PASSAGE PROVIDED START
Section 6.4   Termination.

 

(a)                                  Mutual Termination.  This Agreement may be terminated and the
transactions contemplated hereby may be abandoned at any time prior to the
Closings by mutual written consent of each of the Sellers and the Company.

 

(b)                                 Termination by the Company.  This Agreement may be terminated and the
transactions contemplated hereby may be abandoned at any time prior to the
Closings by the Company:

 

(i)                                     with respect to Furman and the
purchase of the Furman Shares, if there has been a violation or breach by
Furman of any covenant, agreement, representation or warranty contained in this
Agreement which has rendered the satisfaction of any condition pertaining to Furman
contained in Sections 6.3(b)(i) and 6.3(d) hereof incapable of
fulfillment and such violation or breach has not been waived by the Company;

 

(ii)                                  with respect to the Representative
and the purchase of the Estate Shares, if there has been a violation or breach
by the Representatives of any covenant, agreement, representation or warranty
contained in this Agreement which has rendered the satisfaction of any
condition pertaining to the Representatives contained in Sections 6.3(b)(ii)

 

15

 

and 6.3(d) hereof incapable of
fulfillment and such violation or breach has not been waived by the Company;
and

 

(iii)                               with respect to both Furman and the
Representatives, if the Offering is not completed prior to the expiration of
the Offering Period, or such later date as mutually agreed upon by the Sellers
and the Company.

 

(c)                                  Termination by Furman.  The provisions of this Agreement pertaining
to the purchase and sale of Furman Shares may be terminated and the
transactions contemplated hereby may be abandoned at any time prior to the
Closings by Furman if (i) there has been a violation or breach by the
Company of any covenant, agreement, representation or warranty contained in
this Agreement which has rendered the satisfaction of any condition contained
in Sections 6.3(c) or 6.3(d) hereof incapable of fulfillment and such
violation or breach has not been waived by Furman or (ii) the Offering is
not completed prior to the expiration of the Offering Period, or such later
date as mutually agreed upon by the Sellers and the Company.
PASSAGE PROVIDED END
### AIM OF THE EXERCISE
According to the termination section, whose mutual written consent is needed to end the Agreement under "Mutual Termination" before the Closings?
AVAILABLE DATA START
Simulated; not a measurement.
{"reaction": "Ir(acac)(CO)2 + AlCl3 → IrCl(CO)2 + Al(acac)Cl2", "what": "Exchange of ligands in the gas: acac on Ir changes places with Cl on the Al of AlCl3.", "abbreviations": {"acac": "acetylacetonate, C5H7O2"}, "about": "One reaction of two uncharged molecules in the gas. The first is a precursor for atomic layer or chemical vapour deposition, a fragment of one or the product of its earlier exchanges, and the other a co-reactant, etchant, by-product or radical that it may meet. Such reactions run where doses overlap, and are only analogues of those on a surface. The reaction was listed by rule, so the same pair may react faster in another way, and its molecules may never have been made. Each is taken as a monomer, though some, such as BH3 and many of Al's, dimerise. Formulas show which atoms are joined, and no multiple bonds.", "method": {"program": "PySCF 2.15.1, in Gaussian basis sets with density fitting. Elements beyond Kr have scalar-relativistic core potentials, and lighter ones no relativity.", "search": "The learned potential OrbMol-v2 searched each molecule's shapes, conformers and spins. It sought the path from random guesses with the bonds half made, and by drawing the free molecules together, and followed each saddle down on both sides. Isomers of one complex are taken to interconvert freely.", "structures": "The lowest few forms of each molecule and the lowest path's saddles were relaxed in ωB97X-D3(BJ), in def2-TZVP with def2-SVP on C and H. So were that path's intermediates, and the reactants' complex and the deepest one where the potential binds them by over 34 kJ/mol, in one whole spin. That functional also gave the harmonic vibrations (by finite differences), the dipoles, the Hirshfeld charges and the Mayer bond orders.", "energies": "Single points on those structures in def2-TZVPD, with no counterpoise correction. ωB97M-V is the main method, and each molecule has the spin that is lowest in it. Open shells are unrestricted, and so is a singlet saddle or d complex where ωB97X-D3(BJ) finds that lower. Those states were tested for stability only in that functional, from which the others start. r²SCAN has no exact exchange, and usually puts barriers too low. Spin–orbit coupling is left out, but for the levels of free O, OH and halogen atoms, which are from separate first-order PBE0 runs in our DFT code.", "thermal_terms": "Ideal gases at 1 bar, of rigid rotors with unscaled harmonic vibrations, each in one conformer. The entropy of modes under about 100 cm⁻¹ is damped by Grimme's formula. All the methods share these terms.", "rates": "Transition-state theory from the free reactants over each saddle, with Eckart's tunnelling. That is in series with their meeting, as hard spheres 5 Å across, and with the products' parting, by detailed balance with such a meeting (or for a single product, with its falling apart at kT/h). They're forward rates, in the limit of high pressure, with any complex in a steady state. An error of 10 kJ/mol changes one eightfold at 300 °C. The shared entropies' error can be tenfold too, and isn't in the spread."}, "known_errors": ["Against measurements on small molecules, ωB97M-V missed three of our five marks. Its reaction enthalpies are off by 7 kJ/mol on average (8%) in 27 cases with no transition metal, which passed, and by 20 (24%) in 14 with one, which missed. Its 16 rates of abstraction are off threefold on average, which passed. Its 12 other rates are off twentyfold, and their changes between like cases by 106%, which missed. The worst are its only two of transition metals: Ti(NMe2)4 with NH3 is ten million times too slow, for no known reason, and Fe(CO)4 with H2, which changes spin, 20,000 times too fast. Its 20 activation energies are off by 7 kJ/mol (42%), which missed. In that order CCSD(T), which lacks that Ti case, is off by 6%, 16%, elevenfold, eightfold and 21%. Four more cases have no calculated rate. Nearly all the rates are of silanes and germanes, and none is of Mo, W, Ru, Rh or Ir, nor of an exchange between centres, a silylation, an addition to an oxo or a transfer of O.", "In 47 random cases with a rate, most of them small, a separate search from other random starts gave one over ten times higher in 1 (2%), by 300,000 times, and over ten times lower in 2."], "molecules": {"Ir(acac)(CO)2": {"spin": "singlet", "reacting_bonds": ["Ir–O 2.04 Å, order 0.94"], "charges_e": ["Ir +0.09"], "dipole_D": 4.24, "symmetry_number": 2}, "AlCl3": {"spin": "singlet", "reacting_bonds": ["Al–Cl 2.07 Å, order 1.27"], "charges_e": ["Al +0.54"], "dipole_D": 0.0, "symmetry_number": 6}, "IrCl(CO)2": {"spin": "singlet", "reacting_bonds": ["Ir–Cl 2.23 Å, order 0.98"], "charges_e": ["Ir +0.11"], "dipole_D": 1.59, "symmetry_number": 1}, "Al(acac)Cl2": {"spin": "singlet", "reacting_bonds": ["Al–O 1.80 Å, order 1.56"], "charges_e": ["Al +0.47"], "dipole_D": 7.4, "symmetry_number": 2}}, "reaction_enthalpy_at_298_K_kJ_mol": {"ωB97M-V": -49.3, "PW6B95-D3(BJ)": -55.3, "PBE0-D3(BJ)": -53.8, "r²SCAN-D4": -54.1, "range": "6.0 kJ/mol, 11% of their mean size", "signs": "agree"}, "of_which_zero_point_kJ_mol": -0.8, "reaction_entropy_at_298_K_J_mol_K": 25.1, "ωB97M-V_reaction_free_energy_at_1_bar_kJ_mol": {"100 °C": -58.4, "200 °C": -60.7, "300 °C": -62.9, "400 °C": -65.0}, "paths": [{"whole_spin": "singlet", "tries": 64, "path": "The lowest found. A lower one may exist.", "stages": [{"saddle_between": "the reactants' complex and an intermediate with both the old and the new bonds, by descents on the potential, whose saddle is like this one", "imaginary_mode_cm-1": "74i", "enthalpy_over_the_free_reactants_at_298_K_kJ_mol": {"ωB97M-V": -90.7, "PW6B95-D3(BJ)": -84.3, "PBE0-D3(BJ)": -82.3, "r²SCAN-D4": -80.0, "range": "10.7 kJ/mol, 13% of their mean size", "signs": "agree"}, "of_which_zero_point_kJ_mol": 2.0, "entropy_at_298_K_J_mol_K": -180.3, "parting": ["Ir–O 2.08 Å, order 0.45", "Al–Cl 2.17 Å, order 0.91"], "forming": ["Ir–Cl 2.65 Å, order 0.29", "Al–O 1.80 Å, order 0.71"], "charge_on_the_first_reactants_atoms_e": 0.23, "structure_Å": "Ir 0.00 0.00 0.00; C -0.41 -4.22 1.12; H -0.42 -4.48 0.05; H 0.38 -4.77 1.64; H -1.37 -4.52 1.57; C -0.23 -2.74 1.30; O -0.39 -2.03 0.27; C 0.08 -2.26 2.62; H 0.39 -3.01 3.35; C -0.13 -0.98 3.07; C 0.10 -0.58 4.49; H 0.78 0.28 4.52; H -0.86 -0.27 4.93; H 0.52 -1.40 5.09; O -0.57 -0.02 2.28; C 1.33 -0.38 -1.19; O 2.15 -0.63 -1.95; C 0.34 1.80 -0.25; O 0.56 2.91 -0.41; Al -2.09 0.94 2.31; Cl -2.58 0.51 0.24; Cl -3.43 0.07 3.68; Cl -1.60 2.96 2.58"}, {"saddle_between": "an intermediate with both the old and the new bonds and the products' complex, by descents on the potential, whose saddle is like this one", "imaginary_mode_cm-1": "28i", "enthalpy_over_the_free_reactants_at_298_K_kJ_mol": {"ωB97M-V": -131.2, "PW6B95-D3(BJ)": -129.8, "PBE0-D3(BJ)": -125.3, "r²SCAN-D4": -125.1, "range": "6.1 kJ/mol, 5% of their mean size", "signs": "agree"}, "of_which_zero_point_kJ_mol": 3.2, "entropy_at_298_K_J_mol_K": -184.5, "parting": ["Ir–O 2.17 Å, order 0.18", "Al–Cl 3.43 Å, order 0.08"], "forming": ["Ir–Cl 2.31 Å, order 0.75", "Al–O 1.83 Å, order 1.40"], "charge_on_the_first_reactants_atoms_e": 0.26, "structure_Å": "Ir 0.00 0.00 0.00; C -2.60 -5.76 1.20; H -3.26 -5.90 0.33; H -1.92 -6.63 1.24; H -3.19 -5.72 2.13; C -1.77 -4.53 0.99; O -1.19 -4.43 -0.13; C -1.65 -3.55 2.02; H -2.11 -3.75 2.98; C -1.06 -2.32 1.82; C -1.03 -1.26 2.87; H 0.02 -0.99 3.05; H -1.53 -0.35 2.50; H -1.50 -1.60 3.80; O -0.51 -2.00 0.66; C 0.53 1.66 -0.56; O 0.88 2.69 -0.90; C -1.75 0.35 -0.50; O -2.84 0.54 -0.82; Al 0.22 -3.30 -0.42; Cl 2.13 -0.64 0.62; Cl 0.25 -2.65 -2.39; Cl 1.82 -4.31 0.48"}], "lowest_complexes_found": [{"what": "the products' complex", "enthalpy_over_the_free_reactants_at_298_K_kJ_mol": {"ωB97M-V": -171.4, "PW6B95-D3(BJ)": -172.4, "PBE0-D3(BJ)": -168.1, "r²SCAN-D4": -160.7, "range": "11.7 kJ/mol, 7% of their mean size", "signs": "agree"}, "entropy_at_298_K_J_mol_K": -162.8, "parting": ["Ir–O 4.72 Å, order 0.00", "Al–Cl 2.35 Å, order 0.62"], "forming": ["Ir–Cl 2.37 Å, order 0.52", "Al–O 1.82 Å, order 1.52"], "other_bonds_between_the_two": ["Ir–Cl 2.38 Å, order 0.49"], "charge_on_the_first_reactants_atoms_e": 0.06}, {"what": "an intermediate with both the old and the new bonds", "enthalpy_over_the_free_reactants_at_298_K_kJ_mol": {"ωB97M-V": -135.2, "PW6B95-D3(BJ)": -135.4, "PBE0-D3(BJ)": -127.9, "r²SCAN-D4": -124.1, "range": "11.3 kJ/mol, 9% of their mean size", "signs": "agree"}, "entropy_at_298_K_J_mol_K": -175.4, "parting": ["Ir–O 2.12 Å, order 0.25", "Al–Cl 2.48 Å, order 0.50"], "forming": ["Ir–Cl 2.34 Å, order 0.59", "Al–O 1.89 Å, order 1.22"], "charge_on_the_first_reactants_atoms_e": 0.27}, {"what": "the reactants' complex", "enthalpy_over_the_free_reactants_at_298_K_kJ_mol": {"ωB97M-V": -112.7, "PW6B95-D3(BJ)": -107.1, "PBE0-D3(BJ)": -102.3, "r²SCAN-D4": -98.7, "range": "14.0 kJ/mol, 13% of their mean size", "signs": "agree"}, "entropy_at_298_K_J_mol_K": -167.9, "parting": ["Ir–O 2.08 Å, order 0.65", "Al–Cl 2.11 Å, order 1.12"], "forming": ["Ir–Cl 3.35 Å, order 0.07", "Al–O 1.87 Å, order 0.59"], "charge_on_the_first_reactants_atoms_e": 0.35}]}], "rates": {"°C": [100, 200, 300, 400], "log10_rate_constant_cm3_per_molecule_and_s": {"ωB97M-V": [-9.6, -9.6, -9.6, -9.6], "PW6B95-D3(BJ)": [-9.6, -9.6, -9.6, -9.7], "PBE0-D3(BJ)": [-9.6, -9.6, -9.6, -9.7], "r²SCAN-D4": [-9.6, -9.6, -9.6, -9.8], "range": [0.0, 0.0, 0.0, 0.2]}, "ωB97M-V_log10_chance_per_collision": [0.0, 0.0, 0.0, -0.1], "ωB97M-V_limited_at_300_°C_by": "the reactants' meeting, so this is only a ceiling, and the need to line up can make the real rate far lower", "ωB97M-V_tunnelling_factor_at_the_highest_saddle": [1.0, 1.0, 1.0, 1.0]}, "doubts": ["Some of these results are doubtful; see the notes after them."], "notes_on_the_results": {"doubts": ["Its highest saddle lies below the free reactants in electronic energy, where transition-state theory overstates the rate. No barrier was sought on the way into the complex before it."]}, "run_times": ["search over shapes, conformers and spins, with the learned potential OrbMol-v2, 4 runs (4 to 19 atoms): 13 to 107 s each on 4 vCPUs (AMD EPYC, Intel Xeon).", "ωB97X-D3(BJ) relaxations and vibrations, and single points in four functionals, in PySCF, 2 runs (6 to 19 atoms): 1,615 to 1,696 s each on 16 vCPUs (AMD EPYC).", "ωB97X-D3(BJ) relaxations and vibrations, and single points in four functionals, in PySCF (4 atoms): 68 s on 4 vCPUs (AMD EPYC).", "ωB97X-D3(BJ) relaxations and vibrations, and single points in four functionals, in PySCF (17 atoms): 1,246 s on 8 vCPUs (AMD EPYC).", "search for a reaction's path, with the learned potential OrbMol-v2 (23 atoms): 909 s on 16 vCPUs (AMD EPYC).", "ωB97X-D3(BJ) saddle search and vibrations, and single points in four functionals, in PySCF, 2 runs (23 atoms): 2,497 to 2,912 s each on 32 vCPUs (AMD EPYC).", "ωB97X-D3(BJ) relaxation of a complex, its vibrations, and single points in four functionals, in PySCF, 3 runs (23 atoms): 3,258 to 4,418 s each on 32 vCPUs (AMD EPYC, Intel Xeon)."]}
AVAILABLE DATA END
### ANSWER TO THIS EXERCISE
That of each of the Sellers and the Company.